Purandare’s project of mythologizing Shivaji continued through the staging of the play Janata Raja, a magnum opus based on Shivaji’s life. The script for the performance was derived from Purandare’s writings and hence retained his problematic approaches to narrating history. Janata Raja was performed in Goa too by Ponda-based collective Vijayadurga Sanskrutik Mandal in 2002. It is important to note that this performance was not an ordinary proscenium stage play but a spectacle that employed huge sets, stage gimmicks, and mobs as theatrical devices to create an overwhelming impact on the audience. Spectacle performance was a genre that was greatly used by Fascist regimes in inter-war Europe. A number of scholarly works have pointed out that the effect of the spectacular is that it creates conditions that make reason subservient to passion.

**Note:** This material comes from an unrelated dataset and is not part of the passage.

methods too.", "In ωB97M-V the lowest dissociative attachment here is e⁻ + HfF2Cl2 → HfF2Cl + Cl⁻, at 1.71 eV. It's the lowest in the other methods too."]}, "structures": [{"species": "HfF2Cl2", "spin": "singlet", "in_ωB97X-D3(BJ)": {"parts": [{"part": "Hf", "count": 1, "Hirshfeld_charge_e": 0.86}, {"part": "F", "count": 2, "distances_Å": {"Hf–F": 1.891}, "Hirshfeld_charge_e": -0.25}, {"part": "Cl", "count": 2, "distances_Å": {"Hf–Cl": 2.33}, "Hirshfeld_charge_e": -0.18}], "angles_degrees": {"Cl–Hf–Cl": [111], "Cl–Hf–F": [109, 110], "F–Hf–F": [108]}, "zero_point_energy_eV": 0.174, "harmonic_wavenumbers_cm⁻¹": "98 121 138 151 170 397 404 657 670", "atoms_Å": "Hf 0.000 0.000 0.000; F 0.450 -1.835 0.079; F 0.084 0.546 -1.809; Cl 1.527 1.234 1.254; Cl -2.166 0.300 0.803"}}, {"species": "HfF2Cl2⁺", "spin": "doublet", "⟨S²⟩_in_ωB97M-V": 0.76, "starts_relaxed": {"by the learned potential": 22, "by DFT": 9}, "in_ωB97X-D3(BJ)": {"parts": [{"part": "Hf", "count": 1, "Hirshfeld_charge_e": 1.13, "Hirshfeld_spin": 0.0}, {"part": "F", "count": 2, "distances_Å": {"Hf–F": 1.858}, "Hirshfeld_charge_e": -0.2, "Hirshfeld_spin": 0.0}, {"part": "Cl", "count": 2, "distances_Å": {"Hf–Cl": 2.402}, "Hirshfeld_charge_e": 0.13, "Hirshfeld_spin": 0.5}], "angles_degrees": {"Cl–Hf–Cl": [68], "Cl–Hf–F": [116, 117], "F–Hf–F": [115]}, "zero_point_energy_eV": 0.169, "harmonic_wavenumbers_cm⁻¹": "77 95 100 158 188 287 385 715 723", "atoms_Å": "Hf 0.000 0.000 0.000; F 0.356 -1.755 0.498; F 0.153 0.343 -1.820; Cl 0.787 1.721 1.480; Cl -1.809 1.088 1.143"}}, {"species": "HfF2Cl2⁻", "spin": "doublet", "⟨S²⟩_in_ωB97M-V": 0.75, "starts_relaxed": {"by the learned potential": 22, "by DFT": 10}, "in_ωB97X-D3(BJ)": {"parts": [{"part": "Hf", "count": 1, "Hirshfeld_charge_e": 0.42, "Hirshfeld_spin": 0.88}, {"part": "F", "count": 2, "distances_Å": {"Hf–F": 1.956}, "Hirshfeld_charge_e": -0.34, "Hirshfeld_spin": 0.02}, {"part": "Cl", "count": 2, "distances_Å": {"Hf–Cl": 2.454}, "Hirshfeld_charge_e": -0.37, "Hirshfeld_spin": 0.04}], "angles_degrees": {"Cl–Hf–Cl": [94], "Cl–Hf–F": [94, 148], "F–Hf–F": [95]}, "zero_point_energy_eV": 0.142, "harmonic_wavenumbers_cm⁻¹": "68 78 105 131 193 295 310 548 570", "atoms_Å": "Hf 0.000 0.000 0.000; F -0.182 -1.931 -0.251; F 1.054 0.270 -1.625; Cl 1.066 1.852 1.205; Cl -2.150 0.232 1.162"}}], "run_times": ["ωB97X-D3(BJ) relaxations of a neutral species, with its vibrations, and its single points in four functionals and with spin–orbit coupling, and its ions at that structure, its Hartree–Fock orbitals and its dipole in small fields, in PySCF (5 atoms): 272 s on 8 vCPUs (AMD EPYC).", "CCSD(T) in a quadruple-zeta basis, in PySCF, 17 runs (4 to 5 atoms): 70 to 1,672 s each on 16 vCPUs (AMD EPYC, Intel Xeon).", "search over the ions' shapes, conformers and spins, with the learned potential OrbMol-v2, 3 runs (4 to 5 atoms): 20 to 37 s each on 4 vCPUs (AMD EPYC, Intel Xeon).", "ωB97X-D3(BJ) relaxations of a cation, with its vibrations, and its single points in four functionals and with spin–orbit coupling, in PySCF (5 atoms): 514 s on 8 vCPUs (AMD EPYC).", "ωB97X-D3(BJ) relaxations of an anion, with its vibrations, and its single points in four functionals and with spin–orbit coupling, in PySCF (5 atoms): 344 s on 8 vCPUs (AMD EPYC).", "ωB97X-D3(BJ) relaxations of a neutral species, with its vibrations, and its single points in four functionals and with spin–orbit coupling, and its ions at that structure, its Hartree–Fock orbitals and its dipole in small fields, in PySCF, 4 runs (1 to 4 atoms): 14 to 441 s each on 4 vCPUs (AMD EPYC).", "ωB97X-D3(BJ) relaxations of a cation, with its vibrations, and its single points in four functionals and with spin–orbit coupling, in PySCF, 4 runs (1 to 4 atoms): 10 to 376 s each on 4 vCPUs (AMD EPYC, Intel Xeon).", "ωB97X-D3(BJ) relaxations of an anion, with its vibrations, and its single points in four functionals and with spin–orbit coupling, in PySCF, 4 runs (1 to 4 atoms): 13 to 583 s each on 4 vCPUs (AMD EPYC).", "CCSD(T) in a quadruple-zeta basis, in PySCF, 6 runs (1 atoms): 6 to 10 s each on 4 vCPUs (AMD EPYC)."]}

The issue here isn’t just that of honouring Purandare with a state award, but the larger concerns of history writing in post-colonial spaces such as India. History, in such spaces, shares a curious relationship with the nation-building process as it favours monolithic narratives of pre-colonial pasts. Historical narratives that conform to this nationalist agenda are given preference through state apparatuses, such as school textbooks and state- sponsored events – (Shiv Jayanti ceremonies in this case). The act of conferring Purandare with the state award is a move to further legitimise his pro-Hindutva portrayal of Shivaji while systematically blurring the visibility for narratives that challenge the underlying brahminical hegemony in history- writing.


In India, this kind of privileging of particular historical discourses is not a new phenomenon. To sustain India’s image as a “Hindu” nation, discourses that talk about Islamicate, European or Graeco-Buddhist influences on the subcontinent are often pushed into oblivion or perceived as threats to the “idea of India”. Purandare’s writing reeks of Hindutva pride and contempt for Muslims, often taking readers’ attention away from the relatively egalitarian principles by which Shivaji ruled his subjects. Purandare’s Go-Brahman Pratipalak image of Shivaji has been favoured by political outfits such as Shiv Sena and BJP to spew hatred against minorities. For a long time, Brahmins and Marathas of Maharashtra have appropriated Shivaji to suit their politics, often maintaining silence over his shudra roots.


Shivaji is a key figure to understand subaltern identity politics, not just in Maharashtra but also in Goa as he enjoys immense popularity among Goan Hindu bahujans. Hence a nuanced understanding of Shivaji’s life is needed instead of such uncritical celebrations of Purandare’s work which give a skewed understanding of Shivaji. One should be suspicious such histories as they are often just a tiny part of the whole story. These selectively written and propagated histories are the foundations on which the edifices of the nation are built which need to be shaken so that alternate histories oppressed by those serving nationalist interests can claim space and gain visibility. People like Purandare are but the guardians of this fragile edifice and their masquerading as “historians” need to be critically questioned instead of being taken at face value.